Every drop matters, every drop counts.
Fifty-two days.
Greg, This article is SOOO good. I was surprised that you were writing about something other than current politics, something other than the demented demise of Trump...and then you DROPPED it. The Donald Drop, right towards the end...and each drop does indeed mean so much.
This morning, while checking my smartphone for any new text from my sister, I noticed this regular Sunday article. Nervously, I read the article. Nervously because my only other Greg Olear Sunday read was the story about the Coast Guard kitchen and the piece of meat that fell on the floor. This article is actually sweet and delightful. [not that I limit myself to sweet and delightful, by no means, but the Floor Meat story put me off a little bit.]
In reflecting on what I am reading today, and on the Floor Meat article, I realize that Greg must be a literary Type 4. He likes things strange and unusual and quirky. Things that are out-of-the-ordinary. He appears to have a literary menagerie, an eclectic collection of literary things that might not even have anything else in common except that they appeal to him.
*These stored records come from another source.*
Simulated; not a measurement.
{"layers_of": "Si", "formula": "Si", "series": "Only the coverage changes.", "face": "Cu(111)", "about": "Part of a network of reactions for the thermal atomic layer deposition of Cu on itself. The slab was cut from the crystal at rev-vdW-DF2's lattice (a = 3.608 Å), and is 6.2 Å thick, with its lowest 50% of atoms held. In rev-vdW-DF2's tests of this slab with Cl, CO and an adatom, a finer k-mesh than the energies' moved an energy of adsorption by up to 0.02 eV (1.4%), a wider cell (where the site was the same) by 0.03 eV (2.2%), and more held layers by 0.04 eV (3.0%), where the percentages are of those energies' mean size.", "method": "Plane-wave PAW DFT in our DFT code. rev-vdW-DF2 made the structures and vibrations, from starts that learned potentials proposed, and r²SCAN+rVV10, optB88-vdW and RPBE are single points on those structures. optB88-vdW is close kin to rev-vdW-DF2, so their agreement shows little. RPBE has no dispersion, so it binds large fragments too weakly, to the slab and to each other. A star marks what is adsorbed. Energies are electronic, with no zero-point energy unless they say so. PET-MAD ran with D3 dispersion. The slab is Cu64, with its lowest 32 atoms held, in a cell of 0.90 nm² by 22.5 Å, with a dipole correction. Its k-mesh is 2×2 shifted for structures and 4×4 shifted for energies, which are extrapolated from a Gaussian smearing of 0.2 eV. Each energy had a search for lower electronic states. rev-vdW-DF2's also tested for a magnet, and the other methods have spin only where it found one. Each layer is the lowest that was found with every copy whole and touching the slab, and with no atom of the slab over about 1.8 Å from its site. It has to repeat with the cell, so an order that doesn't fit is missed. Copies may not come within bonding distance, of about 1.25 single bonds, except by metal, Si or B atoms, or as bare P. Nothing here tests a layer against breaking up, or against a compound of the film.", "known_errors": ["Against 9 binding energies of H, O and small molecules on Ru, Rh and Ir, derived from measurements, the mean absolute error was 0.33 eV (29% of the mean size) in rev-vdW-DF2, 0.49 (43%) in r²SCAN+rVV10, 0.33 (29%) in optB88-vdW and 0.29 (25%) in RPBE. In rev-vdW-DF2, all of them were too strong. RPBE's error is mostly that of NH₃ and two alkanes, which it binds too weakly or not at all. In rev-vdW-DF2, 7 differences between them of over 0.2 eV (0.61 on average) were 25% off, and 100% had the right sign. So rev-vdW-DF2 missed our pass mark (0.2 eV and 25%, with differences under 50% off and 85% right in sign). Trends between faces are barely tested. No measured case had a halogen, a precursor or a large ligand, or was on Mo or a compound.", "Against the 7 densest layers seen in vacuum on Ru and Rh, the mean absolute error was 0.10 of a layer (17% of the mean size) in rev-vdW-DF2, 0.14 (23%) in r²SCAN+rVV10, 0.10 (17%) in optB88-vdW and 0.08 (14%) in RPBE. Ours end where one more molecule binds by under 30 kT, partly at assumed temperatures, 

151, O 119 (GaZn)", "note": "Its form leaves a lasting rearrangement of the film. Its form is of a sort that in HSE06 is almost never as stable as charge +1.", "r²SCAN": 4.9, "LAK": 5.15, "HSE06": 4.96}, {"member": "cell 2, site 102, O 78 (GaZn)", "note": "Its form leaves a lasting rearrangement of the film. Its form is of a sort that in HSE06 is almost never as stable as charge +1.", "r²SCAN": 6.61, "LAK": 6.65, "HSE06": 6.69}, {"member": "cell 2, site 115, O 150 (Zn3)", "note": "Its form is shallow in r²SCAN, and may ionise in a larger cell. Its form leaves a lasting rearrangement of the film. Its form is of a sort that in HSE06 is almost never as stable as charge +1.", "r²SCAN": 5.74, "LAK": 5.97, "HSE06": 5.79}, {"member": "cell 2, site 155, O 114 (GaZn)", "note": "Its form leaves a lasting rearrangement of the film. Its form is of a sort that in HSE06 is almost never as stable as charge +1.", "r²SCAN": 6.8, "LAK": 6.68, "HSE06": 6.94}, {"member": "cell 2, site 98, O 75 (GaZn)", "note": "Its form leaves a lasting rearrangement of the film. Its form is of a sort that in HSE06 is almost never as stable as charge +1.", "r²SCAN": 7.0, "LAK": 6.83, "HSE06": 7.17}], "agreement": {"margin": 0.02, "all methods": {"on_each_member's_sign": {"agree": 8, "disagree": 0}, "on_each_pair's_order": {"agree": 23, "disagree": 4, "too_close_to_tell": 1}}, "LAK against r²SCAN": {"on_each_member's_sign": {"agree": 8, "disagree": 0}, "on_each_pair's_order": {"agree": 23, "disagree": 4, "too_close_to_tell": 1}, "mean_difference": 0.0287, "mean_absolute_difference_as_percent_of_the_mean_size": 2.7, "mean_absolute_difference_in_changes_between_members_as_percent_of_their_mean_size": 21.3}, "HSE06 against r²SCAN": {"on_each_member's_sign": {"agree": 8, "disagree": 0}, "on_each_pair's_order": {"agree": 27, "disagree": 0, "too_close_to_tell": 1}, "mean_difference": 0.105, "mean_absolute_difference_as_percent_of_the_mean_size": 1.7, "mean_absolute_difference_in_changes_between_members_as_percent_of_their_mean_size": 5.3}}}, {"quantity": "the size of ¹⁷O's C_Q at the most changed O within 4 Å at charge −1, in MHz", "methods_and_checks": ["Plane-wave PAW DFT in VASP 6.6.1, with the potentials In_d, Ga_d_GW, Zn, O and H, at 450 eV, in a periodic amorphous cell of about 72 metal atoms, made self-consistent at the one k-point (¼, ¼, ¼). Each run begins with a rough one in PBEsol, which in a charged cell gives a BRMIX warning, as it starts from neutral atoms. Every run is a single point at a 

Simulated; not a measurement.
{"formula": "Pt3Cu2Au", "space_group": "P-3m1", "property": "relaxed structure and formation energy", "method": {"name": "r²SCAN", "program": "dft", "known_error": "On alloys and other crystals with few anions or none in our tests, it missed measured formation enthalpies by 0.05 eV per atom and volumes by 1.5% on average. Its competing phases and elements may have used any of our builds. Put on one zero, their energies agreed within 0.13 meV per atom in nine of ten, but about one magnetic run in fifty ended in another state."}, "notes": ["A learned potential took the relaxation's first steps, and DFT finished it. No distortion of lower symmetry was looked for, except any that an order of spins or orbitals brings, so the crystal may be unstable against one.", "The values with spin–orbit coupling rest on a further run, with no atom moved. All the others leave it out.", "The hull is built from a list of measured and predicted phases of these elements, in the same method. Most of those were relaxed by a learned potential and then loosely by DFT, which in a few left the potential's cell as it was.", "In our tests the cohesive energies of 22 transition metals missed by 0.4 eV per atom on average, and a compound carries its elements' errors in proportion.", "The states at the Fermi level are averaged over about 0.1 eV.", "A label such as Pt1 counts that element's sites, in the structure's order.", "The formation energy is relative to fcc Pt, fcc Cu and fcc Au.", "Our list of phases has no other structure of this formula, so none was compared."], "values": {"formation_energy_eV_per_atom": -0.115, "energy_above_hull_meV_per_atom": 24, "cohesive_energy_eV_per_atom": 4.82, "band_gap_eV": 0.0, "states_at_fermi_level_per_eV_per_atom": 0.43, "unenhanced_sommerfeld_coefficient_mJ_per_K2_per_mol_of_atoms": 1.02, "density_g_per_cm3": 17.3, "volume_Å3_per_atom": 14.55, "magnetic_order": "none", "formation_energy_with_spin_orbit_eV_per_atom": -0.109, "band_gap_with_spin_orbit_eV": 0.0, "states_at_fermi_level_with_spin_orbit_per_eV_per_atom": 0.45, "dimensions_of_bonding": 3, "is_polar": false, "nearest_neighbours_Å": {"Pt–Cu": 2.62, "Au–Au": 2.76}, "neighbours": {"Pt1": "6 Cu at 2.63 Å and 6 Pt at 2.76 Å [cuboctahedron]", "Pt2": "3 Cu at 2.62 Å, 6 Pt at 2.76 Å and 3 Au at 2.93 Å [cuboctahedron]", "Cu": "6 Pt (3 at 2.62 and 3 at 2.63 Å) and 6 Cu at 2.76 Å [cuboctahedron]", "Au": "6 Au at 2.76 Å and 6 Pt at 2.93 Å [cuboctahedron]"}, "lowest_mixture_of_other_formulas": [{"formula": "PtCu", "space_group": "R-3m", "share_of_atoms": 0.5, "formation_energy_eV_per_atom": -0.184, "structure_is_from": "the Materials Project"}, {"formula": "Pt3Cu", "space_group": "Cmmm", "share_of_atoms": 0.333, "formation_energy_eV_per_atom": -0.141, "structure_is_from": "Alexandria"}, {"formula": "Au", "share_of_atoms": 0.167}], "energy_above_that_mixture_meV_per_atom": 24}, "structure": {"cell": {"a": 2.757, "c": 13.261}, "sites": [["Pt", "1a", 0, 0, 0], ["Pt", "2d", "1/3", "2/3", 0.3149], ["Cu", "2d", "1/3", "2/3", 0.8418], ["Au", "1b", 0, 0, 0.5]], "relaxed_in": "r²SCAN", "before_relaxation": {"source": "a calculated one from the Open Quantum Materials Database", "space_group": "P-3m1", "cell": {"a": 2.785, "c": 13.413}, "sites": [["Pt", "1a", 0, 0, 0], ["Pt", "2d", "1/3", "2/3", 0.317], ["Cu", "2d", "1/3", "2/3", 0.8405], ["Au", "1b", 0, 0, 0.5]]}}, "notes_on_the_results": {"notes": ["No lower state came from starting with parallel spins. The first, coarse run had moments, which died in the relaxation."]}, "run_times": {"relaxation_and_ground_state": ["The learned potential PET-MAD, first guess at the structure, which DFT may not use (6 atoms): 14 s on 4 vCPUs (AMD EPYC).", "r²SCAN single point, 5 runs (6 atoms): from 8 s (441 k-points, light settings) to 16 s (972 k-points) on 4 vCPUs (AMD EPYC), summing to 59 s.", "r²SCAN relaxation, 3 runs (6 atoms): from 9 s (576 k-points, spin-polarised, 4 steps) to 11 s (972 k-points, 5 steps) on 16 vCPUs (AMD EPYC), summing to 30 s.", "r²SCAN single point with band energies (6 atoms, 576 k-points, bands at 231 k-points): 22 s on 4 vCPUs (AMD EPYC).", "r²SCAN single point with density of states (6 atoms, 324 k-points, 2,592-point k-mesh for the density of states): 18 s on 4 vCPUs (AMD EPYC).", "r²SCAN+SOC single point with density of states (6 atoms, 324 k-points, 2,592-point k-mesh for the density of states): 20 s on 16 vCPUs (AMD EPYC).", "Together these used 21 vCPU-minutes."]}}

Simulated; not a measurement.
{"formula": "PdTeBrCl", "space_group": "P-1", "property": "one free layer's structure and bands, and the energy to peel it off the crystal", "method": {"name": "r²SCAN+rVV10, with HSE06 for the gap that is marked so", "program": "dft", "known_error": "In our tests its exfoliation energies lay within the wide scatter of measurements for three crystals and 35% under the one measurement for a fourth, the gaps of 11 monolayers were on average a fifth narrower than tunnelling spectra give on a substrate (which itself narrows them), and the ionisation energies of three dichalcogenides were within 0.15 eV of the usual values on a substrate, so that with the narrow gaps their affinities came out 0.4 to 0.6 eV too large, while wide-gap BN's ionisation energy was 1.5 eV too small. Those tests were all without HSE06."}, "notes": ["Here k is in the reciprocal vectors of the layer's cell.", "The layer's other figures leave out spin–orbit coupling.", "The shortest contact between the crystal's layers is Br–Cl.", "The layer was relaxed with about 14 Å of vacuum between its images, keeping its symmetry, and wasn't tested for distortions or unstable vibrations. Its cell is converged to about 0.3% by its stress, with any steps made between relaxations in fixed cells.", "The space group and the ground state are the bulk crystal's, as are the sizes of the errors in the later notes, though their warnings about the method hold for the layer too."], "caution": "Some of these results are doubtful; see the notes after them.", "structure": {"free_layer": {"layer_group_in_its_standard_setting": "p-1", "cell": {"a": 3.998, "b": 6.767, "gamma": 94.19}, "columns": ["element", "x", "y", "height_Å"], "atoms": [["Pd", 0.7639, 0.7542, -0.094], ["Pd", 0.2361, 0.2458, 0.094], ["Te", 0.7075, 0.4216, -1.335], ["Te", 0.2925, 0.5784, 1.335], ["Br", 0.2079, 0.9498, -1.543], ["Br", 0.792, 0.0502, 1.543], ["Cl", 0.37, 0.5192, -3.247], ["Cl", 0.63, 0.4808, 3.247]], "relaxed_in": "r²SCAN+rVV10"}, "bulk_crystal": {"cell": {"a": 4.015, "b": 6.819, "c": 7.919, "alpha": 71.22, "beta": 84.09, "gamma": 85.25}, "sites": [["Pd", "2i", 0.235, 0.2562, 0.4908], ["Te", "2i", 0.3166, 0.9891, 0.3211], ["Br", "2i", 0.1816, 0.48, 0.7009], ["Cl", "2i", 0.3104, 0.8054, 0.9316]], "relaxed_in": "r²SCAN+rVV10", "starting_structure": "a calculated one, made by putting other elements into a structure from the Materials Project or the Crystallography Open Database and relaxing it with the learned potential PET-OMat"}}, "values": {"exfoliation_energy_meV_per_Å2": 18.6, "exfoliation_energy_meV_per_atom": 63, "layer_band_gap_eV": 1.36, "layer_gap_is_direct": null, "layer_least_direct_gap_eV": 1.38, "layer_least_direct_gap_at": "a point near k = (0.15, 0.3)", "layer_band_gap_hse06_eV": 1.87, "layer_band_gap_with_spin_orbit_eV": 1.35, "layer_ionisation_energy_eV": 6.87, "layer_electron_affinity_eV": 5.51, "layer_magnetic_order": "none", "layer_thickness_between_outermost_nuclei_Å": 6.49, "layer_strain_when_freed_percent": {"least": -1.1, "greatest": 0.0}, "layer_spacing_in_the_crystal_Å": 7.47, "shortest_contact_between_layers_Å": 3.46}, "ground_state": {"method": "r²SCAN+rVV10", "program": "dft", "energy_above_hull_meV_per_atom": 4, "magnetic_order": "none"}, "notes_on_the_results": {"notes": ["The layer's gap comes out indirect, with its valence top at a point near k = (0.08, 0.13) and its conduction bottom at a point near k = (0.17, 0.28), but by under 0.1 eV, too little for the method to settle.", "In HSE06, by the DFT code, at the same positions and without spin–orbit coupling, the layer's gap is 1.87 eV, direct or nearly so. The crystal's gap in HSE06 is 1.48 eV.", "In the DFT code's r²SCAN+rVV10, the layer's gap is 1.35 eV with spin–orbit coupling and 1.36 eV without.", "The remaining notes are on the crystal's structure and ground state.", "In our tests on compounds of Rh, Ir, Pd, Pt or Au with oxygen or a halogen, so narrow a gap in r²SCAN+rVV10 was typically 45 to 65% narrower than HSE06's, which may itself be too wide."]}, "run_times": {"this_property": ["r²SCAN+rVV10 single point, 3 runs (8 atoms, 200 k-points): 12 to 17 s each on 16 vCPUs, summing to 44 s.", "r²SCAN+rVV10 single point, 3 runs (8 atoms, cell with vacuum): from 13 s (15 k-points) to 29 s (40 k-points) on 4 vCPUs (Intel Xeon), summing to 62 s.", "r²SCAN+rVV10 relaxation in a fixed cell, 5 runs (8 atoms, 40 k-points, cell with vacuum): from 11 s to 28 s (both of those: 6 steps) on 16 vCPUs, summing to 80 s.", "r²SCAN+rVV10 single point with band energies, 4 runs (8 atoms, cell with vacuum): from 6 s (18 k-points, bands at 31 k-points) to 19 s (18 k-points, bands at 73 k-points) on 16 vCPUs, summing to 56 s.", "HSE06 single point with band energies (8 atoms, 30 k-points, bands at 6 k-points): 44 s on 32 vCPUs (Intel Xeon).", "HSE06 single point with band energies (8 atoms, 72 k-points, bands at 8 k-points): 18 s on 16 vCPUs (AMD EPYC).", "r²SCAN+rVV10+SOC single point with band energies (8 atoms, 15 k-points, bands at 15 k-points, cell with vacuum): 10 s on 16 vCPUs (AMD EPYC).", "Together these used 83 vCPU-minutes."]}}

My other sister is a Type 4, so I have some direct experience with this creature. [not meaning to offend here, trust me, I am quite the oddity myself, I get to hear that observation routinely from my wife] I call it the Artist type but who knows what Enneagram purists would say.
I must confess, full disclosure, I am not an Enneagram devotee or expert. No way José. In fact I would likely offend any Enneagram purist: even my wife has objected on occasion to my rather creative use of the system. I just use the character types in a rudimentary way, providing my own story embellishments as needed for specific people, to help me understand the motives and Gestalt of a particular person, to develop more sympathy and empathy and appreciation for a person. You see I am a Type 5, the Investigator-Student-Teacher. I'm always seeking to gain a deeper understanding and knowledge base. Study and investigation are my loves.
My post is basically completely unrelated to the article, thanks for reading. I am completely unfamiliar with any of the works Greg mentions in this piece, not being a literary person; my very narrow specialty is my own science fiction story universe and anything that relates to it.